What is expected:
Here are the records. Print them all exactly.

■ ■ ■ ■

Relaxed structures: Nb2CN

In Nb2CN, every Nb atom was replaced by Ti or Ta. Each began in the structure of Nb2CN, and the atoms and the lattice relaxed within its symmetry.

Ti2CN (Imm2), relaxed in PBE (GPAW):
{"group": "Imm2", "cell": {"a": 2.967, "b": 5.418, "c": 5.143}, "sites": [["C", "2a", 0, 0, 0.3283], ["N", "2b", 0, 0.5, 0.3392], ["Ti", "4d", 0, 0.2506, 0.6662]]}

Ta2CN (Imm2), relaxed in PBE (GPAW):
{"group": "Imm2", "cell": {"a": 3.004, "b": 5.763, "c": 5.195}, "sites": [["C", "2a", 0, 0, 0.3292], ["N", "2b", 0, 0.5, 0.3374], ["Ta", "4d", 0, 0.2511, 0.6667]]}

Relaxed structures: W(110) on AlF3(01−12) (rhombohedral trifluoride structure)

The metal film is strained to fit the substrate, and the learned potential PET-MAD placed it. DFT then relaxed the substrate's upper half and the film's two nearest planes, with the rest of the film rigid.

The substrate's slab alone (18 Al and 54 F atoms), relaxed in r2SCAN+rVV10:
72
Lattice="4.8015 5.0022 0 -9.603 5.0022 0 0 0 30.2942" pbc="T T F"
F -1.917 2.199 5.5
F -6.719 7.201 5.5
F -1.917 7.201 5.5
F -8.313 5.631 6.813
F -3.512 5.631 6.813
F 1.29 5.631 6.813
F -3.908 3.173 6.856
F 0.893 3.173 6.856
F -3.908 8.175 6.856
Al -2.433 2.099 7.082
Al -7.235 7.102 7.082
Al -2.433 7.102 7.082
Al -4.8 4.584 7.382
Al 0.002 4.584 7.382
Al -4.8 9.586 7.382
F -1.032 0.99 7.54
F -5.834 5.992 7.54
F -1.032 5.992 7.54
F -6.246 3.596 7.564
F -1.445 3.596 7.564
F 3.357 3.596 7.564
F -2.861 2.004 8.924
F -7.662 7.006 8.924
F -2.861 7.006 8.924
F -4.255 4.514 9.027
F 0.547 4.514 9.027
F -4.255 9.516 9.027
F -0.957 2.929 10.357
F -6.245 5.43 10.357
F -1.443 5.43 10.357
F 3.358 5.43 10.357
F -5.759 7.931 10.357
F -0.957 7.931 10.357
Al -2.401 1.911 10.707
Al -4.801 4.412 10.707
Al 0 4.412 10.707
Al -7.202 6.913 10.707
Al -2.401 6.913 10.707
Al -4.801 9.414 10.707
F -3.357 3.383 11.068
F 1.444 3.383 11.068
F -8.637 5.898 11.068
F -3.835 5.898 11.068
F 0.966 5.898 11.068
F -3.357 8.385 11.068
F -1.843 1.808 12.387
F -6.645 6.811 12.387
F -1.843 6.811 12.387
F -5.258 4.318 12.489
F -0.457 4.318 12.489
F -5.258 9.321 12.489
F -3.837 2.727 13.85
F 0.964 2.727 13.85
F -3.837 7.729 13.85
F -8.228 5.332 13.872
F -3.426 5.332 13.872
F 1.375 5.332 13.872
Al -2.391 1.738 14.03
Al -7.192 6.74 14.03
Al -2.391 6.74 14.03
Al -4.826 4.222 14.332
Al -0.024 4.222 14.332
Al -4.826 9.224 14.332
F -1.105 0.689 14.601
F -1.499 3.147 14.559
F -5.907 5.691 14.601
F -1.105 5.691 14.601
F -6.3 8.15 14.559
F -1.499 8.15 14.559
F -4.31 4.124 15.913
F 0.492 4.124 15.913
F -4.31 9.127 15.913

The strained film alone (40 W atoms), relaxed in r2SCAN+rVV10:
40
Lattice="4.8015 5.0022 0 -9.603 5.0022 0 0 0 30.2942" pbc="T T F"
W -0.919 1.536 18.271
W -5.72 4.037 18.271
W -2.839 4.037 18.271
W 0.042 4.037 18.271
W 2.923 4.037 18.271
W -7.641 6.538 18.271
W -4.76 6.538 18.271
W -1.879 6.538 18.271
W 1.002 6.538 18.271
W -3.799 9.039 18.271
W 0.04 0.288 20.409
W -4.762 2.789 20.409
W -1.881 2.789 20.409
W 1 2.789 20.409
W -6.682 5.29 20.409
W -3.801 5.29 20.409
W -0.92 5.29 20.409
W 1.96 5.29 20.409
W -5.722 7.791 20.409
W -2.841 7.791 20.409
W -0.922 1.538 22.633
W -5.724 4.039 22.633
W -2.843 4.039 22.633
W 0.038 4.039 22.633
W 2.919 4.039 22.633
W -7.644 6.54 22.633
W -4.763 6.54 22.633
W -1.883 6.54 22.633
W 0.998 6.54 22.633
W -3.803 9.041 22.633
W 0.038 0.288 24.868
W -4.763 2.789 24.868
W -1.883 2.789 24.868
W 0.998 2.789 24.868
W -6.684 5.29 24.868
W -3.803 5.29 24.868
W -0.922 5.29 24.868
W 1.959 5.29 24.868
W -5.724 7.791 24.868
W -2.843 7.791 24.868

■ ■ ■ ■

Task result:
Relaxed structures: Nb2CN

In Nb2CN, every Nb atom was replaced by Ti or Ta. Each began in the structure of Nb2CN, and the atoms and the lattice relaxed within its symmetry.

Ti2CN (Imm2), relaxed in PBE (GPAW):
{"group": "Imm2", "cell": {"a": 2.967, "b": 5.418, "c": 5.143}, "sites": [["C", "2a", 0, 0, 0.3283], ["N", "2b", 0, 0.5, 0.3392], ["Ti", "4d", 0, 0.2506, 0.6662]]}

Ta2CN (Imm2), relaxed in PBE (GPAW):
{"group": "Imm2", "cell": {"a": 3.004, "b": 5.763, "c": 5.195}, "sites": [["C", "2a", 0, 0, 0.3292], ["N", "2b", 0, 0.5, 0.3374], ["Ta", "4d", 0, 0.2511, 0.6667]]}

Relaxed structures: W(110) on AlF3(01−12) (rhombohedral trifluoride structure)

The metal film is strained to fit the substrate, and the learned potential PET-MAD placed it. DFT then relaxed the substrate's upper half and the film's two nearest planes, with the rest of the film rigid.

The substrate's slab alone (18 Al and 54 F atoms), relaxed in r2SCAN+rVV10:
72
Lattice="4.8015 5.0022 0 -9.603 5.0022 0 0 0 30.2942" pbc="T T F"
F -1.917 2.199 5.5
F -6.719 7.201 5.5
F -1.917 7.201 5.5
F -8.313 5.631 6.813
F -3.512 5.631 6.813
F 1.29 5.631 6.813
F -3.908 3.173 6.856
F 0.893 3.173 6.856
F -3.908 8.175 6.856
Al -2.433 2.099 7.082
Al -7.235 7.102 7.082
Al -2.433 7.102 7.082
Al -4.8 4.584 7.382
Al 0.002 4.584 7.382
Al -4.8 9.586 7.382
F -1.032 0.99 7.54
F -5.834 5.992 7.54
F -1.032 5.992 7.54
F -6.246 3.596 7.564
F -1.445 3.596 7.564
F 3.357 3.596 7.564
F -2.861 2.004 8.924
F -7.662 7.006 8.924
F -2.861 7.006 8.924
F -4.255 4.514 9.027
F 0.547 4.514 9.027
F -4.255 9.516 9.027
F -0.957 2.929 10.357
F -6.245 5.43 10.357
F -1.443 5.43 10.357
F 3.358 5.43 10.357
F -5.759 7.931 10.357
F -0.957 7.931 10.357
Al -2.401 1.911 10.707
Al -4.801 4.412 10.707
Al 0 4.412 10.707
Al -7.202 6.913 10.707
Al -2.401 6.913 10.707
Al -4.801 9.414 10.707
F -3.357 3.383 11.068
F 1.444 3.383 11.068
F -8.637 5.898 11.068
F -3.835 5.898 11.068
F 0.966 5.898 11.068
F -3.357 8.385 11.068
F -1.843 1.808 12.387
F -6.645 6.811 12.387
F -1.843 6.811 12.387
F -5.258 4.318 12.489
F -0.457 4.318 12.489
F -5.258 9.321 12.489
F -3.837 2.727 13.85
F 0.964 2.727 13.85
F -3.837 7.729 13.85
F -8.228 5.332 13.872
F -3.426 5.332 13.872
F 1.375 5.332 13.872
Al -2.391 1.738 14.03
Al -7.192 6.74 14.03
Al -2.391 6.74 14.03
Al -4.826 4.222 14.332
Al -0.024 4.222 14.332
Al -4.826 9.224 14.332
F -1.105 0.689 14.601
F -1.499 3.147 14.559
F -5.907 5.691 14.601
F -1.105 5.691 14.601
F -6.3 8.15 14.559
F -1.499 8.15 14.559
F -4.31 4.124 15.913
F 0.492 4.124 15.913
F -4.31 9.127 15.913

The strained film alone (40 W atoms), relaxed in r2SCAN+rVV10:
40
Lattice="4.8015 5.0022 0 -9.603 5.0022 0 0 0 30.2942" pbc="T T F"
W -0.919 1.536 18.271
W -5.72 4.037 18.271
W -2.839 4.037 18.271
W 0.042 4.037 18.271
W 2.923 4.037 18.271
W -7.641 6.538 18.271
W -4.76 6.538 18.271
W -1.879 6.538 18.271
W 1.002 6.538 18.271
W -3.799 9.039 18.271
W 0.04 0.288 20.409
W -4.762 2.789 20.409
W -1.881 2.789 20.409
W 1 2.789 20.409
W -6.682 5.29 20.409
W -3.801 5.29 20.409
W -0.92 5.29 20.409
W 1.96 5.29 20.409
W -5.722 7.791 20.409
W -2.841 7.791 20.409
W -0.922 1.538 22.633
W -5.724 4.039 22.633
W -2.843 4.039 22.633
W 0.038 4.039 22.633
W 2.919 4.039 22.633
W -7.644 6.54 22.633
W -4.763 6.54 22.633
W -1.883 6.54 22.633
W 0.998 6.54 22.633
W -3.803 9.041 22.633
W 0.038 0.288 24.868
W -4.763 2.789 24.868
W -1.883 2.789 24.868
W 0.998 2.789 24.868
W -6.684 5.29 24.868
W -3.803 5.29 24.868
W -0.922 5.29 24.868
W 1.959 5.29 24.868
W -5.724 7.791 24.868
W -2.843 7.791 24.868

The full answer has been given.